Why China Produces the Most Olympic Diving Champions
October 23, 2020
Although not very well-known compared to other sports, diving requires extreme body strength and awareness, as well as the utmost amount of mental and emotional control. In past Olympic Games, the gold, silver, and bronze podiums were almost always awarded to divers representing the People’s Republic of China. Why is it that China never fails to produce athletes that dominate these diving events? What makes the diving training regimens of this particular country so much more rewarding than others?
“From ages as young as four and five,” Debi Edward, ITV News Correspondent, reported that Chinese “children are put through grueling regimented training routines designed to make them Olympic champions.”
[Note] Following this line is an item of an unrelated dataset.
Estimates from a network trained on simulations for materials that may not exist (not calculations).

We ran ML-DFT (PBEsol) on orthorhombic PdAuRe2N4 [Pmm2, #25] and found that its formation energy per atom is -0.1 eV/atom.
We ran ML-hybrid DFT (HSE06) on a (21-30) slab of hexagonal NaMgSnPS [P63mc, #186] (from the bulk band edges) and found that its ionisation energy is 4.3 eV.
We ran ML-r²SCAN+D4 on orthorhombic FeCo2B3 [Pnma, #62] and found that its predicted band gap is 0.0 eV.
We ran ML-r²SCAN+rVV10 on C12H11IN2S [Cc] and found that its formation energy per atom is 0.0 eV/atom.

Coaches first review thousands of kids during selection processes looking for a specific set of traits that are deemed to have “potential” to help the athlete reach stardom. In sports boarding schools, they are then required to either complete tasks involving incredibly difficult physical demands or get kicked out from the school. From the best of these boarding schools, divers are repeatedly trained to learn increasingly difficult dives until their moves reach perfection or to the point where they cannot physically push their bodies any further.
Along the way, coaches implement methods that have been “condemned as archaic and cruel,” reported Edward, but are apparently effective. A few are: forcing the athletes holding handstands for 30 minutes, striking the athletes with ropes, or instructing them to run multiple miles in one sitting as punishment.
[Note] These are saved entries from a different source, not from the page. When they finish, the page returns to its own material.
Cs6Rb4Cu15F40 (C2/m) | ML-r2SCAN and HSE06 | ε∞: 2.31
CuMgNiF6 (P-31c) | ML-DFT-HSE06 | ε∞: 2.29
TiAlZnGaN4 (P2_12_12_1) | ML-r2SCANh | ε∞: 5.56
RaLiB3H11N2 (P-1) | ML-DFT-HSE06 | ε∞: 2.58
K5Sr2Co8Si2O19 (C2) | ML-DFT-HSE06 | ε∞: 3.41
RbYMn2N4O6 (Pbcm) | ML-DFT-r2SCAN | r2SCAN electronic dielectric constant: 3.58
Mg3ZnO8 (C222_1) | ML-DFT-r2SCAN | r2SCAN electronic dielectric constant: 3.19
GeTe (Pnma) | ML-HSE06, on the structure from r2SCAN+D4 | optical dielectric constant ε∞ calculated with HSE06: 16.7
FeTi(BO3)2 (P2/c) | ML-r2SCAN+U and HSE06 | ε∞: 4.08
Cs2K3Rb5O5 (P4/m) | ML-DFT-HSE06 | ε∞: 3.07
K2BaCd2HgSb2P4 (P-1) | ML-DFT-r2SCAN | r2SCAN electronic dielectric constant: 9.7
Hg2Cd2CaSe5 (I-4m2) | ML-r2SCAN and r2SCAN+rVV10 | ε∞: 7.44
tin thiohypodiphosphate (P-1) | ML-DFT-HSE06 | ε∞: 6.80
In7GeCAs7S32 (P1) | ML-r2SCAN and r2SCAN+rVV10 | ε∞: 5.90
Li2UO4 (Cmcm) | ML-r2SCANh | ε∞: 3.84
Na5P3O10 (C2/c) | ML-DFT-HSE06 | ε∞: 2.20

Just like any other hard-earned goal, Olympic glory comes with great risk and sacrifice. Training for “up to ten hours a day,” said Edward, athletes travel far away from home and often are forced to give up lively and free-spirited childhoods in hopes of chasing Olympic medals.
Unfortunately, only a miniscule fraction of these athletes end up with Olympic gold, and those who do not may fall to the disastrous effects of years of both immense physical and emotional pressure.
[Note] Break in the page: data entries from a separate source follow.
## BaCo2(AsO4)2 (BCAO) in P-3, Vac_{O}^{0}, O-rich
ML-r2SCAN+U results
formation enthalpy: 2.4 eV

## PtGeO4 in Cmmm, neutral O vacancy, O-rich
ML-DFT-r2SCAN results
formation enthalpy: 2.8 eV

## BaInO3 in Pm-3m, neutral O vacancy, O-rich
ML-DFT-r2SCAN results
formation enthalpy: -0.5 eV

## TiHfCa2N4 in P2/m, Vac_{N}^{0}, N-rich
ML-DFT-r2SCAN results
formation enthalpy: 2.5 eV

## Ta2S3 in C2/m, Vac_{Ta}^{0}, Ta-rich
ML-r2SCAN+rVV10 results
formation enthalpy: 2.6 eV

## MgSi2O5 in Pnna, Vac_{O}^{0}, O-rich
ML-DFT-r2SCAN results
formation enthalpy: 5.7 eV

## In3Ag in P42/mnm, Vac_{Ag}^{0}, Ag-rich
ML-DFT-r2SCAN results
formation enthalpy: 0.3 eV

## Ba2Sc2Ga4O11 in C2/c, Vac_{Sc}^{0}, Sc-rich
ML-DFT-r2SCAN results
formation enthalpy: 14.1 eV

## C2SiN in P63/mmc, Vac_{Si}^{0}, Si-rich
ML-DFT-r2SCAN results
formation enthalpy: 3.1 eV

## GeMgIn3 in I-4m2, Vac_{In}^{0}, In-rich
ML-DFT-r2SCAN results
formation enthalpy: 0.3 eV

## Mo3CuZnTa3Se5 in R3m, Vac_{Cu}^{0}, Cu-rich
ML-DFT-r2SCAN results
formation enthalpy: 0.3 eV

## Sc3Pd2Zn in P4/mmm, neutral Pd vacancy, Pd-rich
ML-DFT-r2SCAN results
formation enthalpy: 2.3 eV

## Al2Pd3Ba in P6/mmm, Vac_{Ba}^{0}, Ba-rich
ML-DFT-r2SCAN results
formation enthalpy: 2.5 eV

## Na12Li15Ag8S10 in P1, neutral S vacancy, S-rich
ML-DFT-r2SCAN results
formation enthalpy: 4.4 eV

## RbAs in P212121, Vac_{As}^{0}, As-rich
ML-DFT-r2SCAN results
formation enthalpy: 1.7 eV

## Nb7Pt3 in Im-3m, Vac_{Pt}^{0}, Pt-rich
ML-DFT-r2SCAN results
formation enthalpy: 3.8 eV

## TiY2N2 in P4/nmm, Vac_{Ti}^{0}, Ti-rich
ML-DFT-r2SCAN results
formation enthalpy: 2.7 eV

## Bi2CaO4 in Imma, Vac_{O}^{0}, O-rich
ML-DFT-r2SCAN results
formation enthalpy: 3.2 eV

## AgBa6N2 in C2/m, Vac_{N}^{0}, N-rich
ML-DFT-r2SCAN results
formation enthalpy: 1.5 eV

## V7Ta in Im-3m, Va_{V}^{0}, V-rich
ML-DFT-r2SCAN results
formation enthalpy: 2.4 eV

## GeSb4Se8 in F-43m, neutral Ge vacancy, Ge-rich
ML-r2SCAN+rVV10 results
formation enthalpy: 1.4 eV

## Ir2CoMo in Amm2, Vac_{Ir}^{0}, Ir-rich
ML-DFT-r2SCAN results
formation enthalpy: 2.5 eV

## SnAu4Pd5 in P-4m2, Vac_{Au}^{0}, Au-rich
ML-DFT-r2SCAN results
formation enthalpy: 0.9 eV

## LaCo6Sn6Pd2Ru4 in I-42m, neutral Sn vacancy, Sn-rich
ML-DFT-r2SCAN results
formation enthalpy: 2.8 eV

## RhYSr3O6 in R-3c, Vac_{Sr}^{0}, Sr-rich
ML-DFT-r2SCAN results
formation enthalpy: 6.7 eV

## Li2B2Se3S in C2, Vac_{Li}^{0}, Li-rich
ML-DFT-r2SCAN results
formation enthalpy: 2.8 eV

## Cs21K3O4 in I4/mmm, neutral O vacancy, O-rich
ML-DFT-r2SCAN results
formation enthalpy: 3.5 eV

## Ru2Sc in Cmcm, Vac_{Sc}^{0}, Sc-rich
ML-DFT-r2SCAN results
formation enthalpy: 3.8 eV

## HgTb2BaSe5 in I4/mcm, Vac_{Se}^{0}, Se-rich
ML-r2SCAN+rVV10 results
formation enthalpy: 1.2 eV

## LuScO3 in R-3c, Vac_{O}^{0}, O-rich
ML-DFT-r2SCAN results
formation enthalpy: 7.1 eV

## Ga2AlAg3Se6 in I-4, Vac_{Ag}^{0}, Ag-rich
ML-DFT-r2SCAN results
formation enthalpy: 0.7 eV

## CrVMoO7 in P-1, neutral O vacancy, O-rich
ML-DFT-r2SCAN results
formation enthalpy: 3.9 eV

According to NBC Olympics, “Eight diving events are contested at the Olympics (four individual events and four synchronized events).”
Of these events, only eight athletes are awarded olympic gold out of 136 athletes.
“Those who don’t [make it to the top] will have sacrificed their childhood for a talent that wasn’t quite good enough,” said Edward.
Furthermore, due to the many hours of diving training in their early lives, their education is often overlooked. After suffering a serious injury or another factor that causes them to drop out of the “race to the top”, retired athletes are usually just left with broken bones and little “book-knowledge”. Overworked Chinese athletes succumb to lifelong injuries and damage to their mental health. Without booksmarts, “street skills”, or money, hopes to attend college or pursue different career paths in the future are out of reach.
Are years of pushing their bodies to the limits worth the tiny glimmer of hope that they might gain international glory? Everyone acknowledges that there is a price for success, but just how much should this price be?